* **Exercise aim**:
Output every record precisely.

* **Exercise data**:
____

Relaxed structures: CoPdNi4

In CoPdNi4, a fraction x of the Co atoms was replaced by Mn. Every composition used one cell of 12 atoms with 2 of these sites, and the atoms and the lattice relaxed.

MnPdNi4 (P-1), spin-polarized, relaxed in PBEsol:
{"group": "P-1", "cell": {"a": 2.602, "b": 5.108, "c": 5.519, "alpha": 76.5, "beta": 76.37, "gamma": 89.99}, "sites": [["Mn", "1d", 0.5, 0, 0], ["Ni", "2i", 0.1712, 0.3297, 0.6577], ["Ni", "2i", 0.1725, 0.8428, 0.655], ["Pd", "1e", 0.5, 0.5, 0]]}

Relaxed structures: SrZrO3

The crystal structure of SrZrO3 was changed from Pm-3m to P4/mbm, I4/mcm or Cmcm. The composition was held, and the atoms and the lattice relaxed within each structure's symmetry.

SrZrO3 (Cmcm), unstable to distortion according to a learned potential, relaxed in PBEsol (VASP):
{"group": "Cmcm", "cell": {"a": 8.139, "b": 8.244, "c": 8.2}, "sites": [["O", "8e", 0.2092, 0.5, 0], ["O", "8f", 0, 0.2127, 0.0469], ["O", "8g", 0.2009, 0.2455, 0.75], ["Sr", "4c", 0, 0.0117, 0.75], ["Sr", "4c", 0, 0.4941, 0.25], ["Zr", "8d", 0.25, 0.25, 0]]}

____

* **Written reply**:
Relaxed structures: CoPdNi4

In CoPdNi4, a fraction x of the Co atoms was replaced by Mn. Every composition used one cell of 12 atoms with 2 of these sites, and the atoms and the lattice relaxed.

MnPdNi4 (P-1), spin-polarized, relaxed in PBEsol:
{"group": "P-1", "cell": {"a": 2.602, "b": 5.108, "c": 5.519, "alpha": 76.5, "beta": 76.37, "gamma": 89.99}, "sites": [["Mn", "1d", 0.5, 0, 0], ["Ni", "2i", 0.1712, 0.3297, 0.6577], ["Ni", "2i", 0.1725, 0.8428, 0.655], ["Pd", "1e", 0.5, 0.5, 0]]}

Relaxed structures: SrZrO3

The crystal structure of SrZrO3 was changed from Pm-3m to P4/mbm, I4/mcm or Cmcm. The composition was held, and the atoms and the lattice relaxed within each structure's symmetry.

SrZrO3 (Cmcm), unstable to distortion according to a learned potential, relaxed in PBEsol (VASP):
{"group": "Cmcm", "cell": {"a": 8.139, "b": 8.244, "c": 8.2}, "sites": [["O", "8e", 0.2092, 0.5, 0], ["O", "8f", 0, 0.2127, 0.0469], ["O", "8g", 0.2009, 0.2455, 0.75], ["Sr", "4c", 0, 0.0117, 0.75], ["Sr", "4c", 0, 0.4941, 0.25], ["Zr", "8d", 0.25, 0.25, 0]]}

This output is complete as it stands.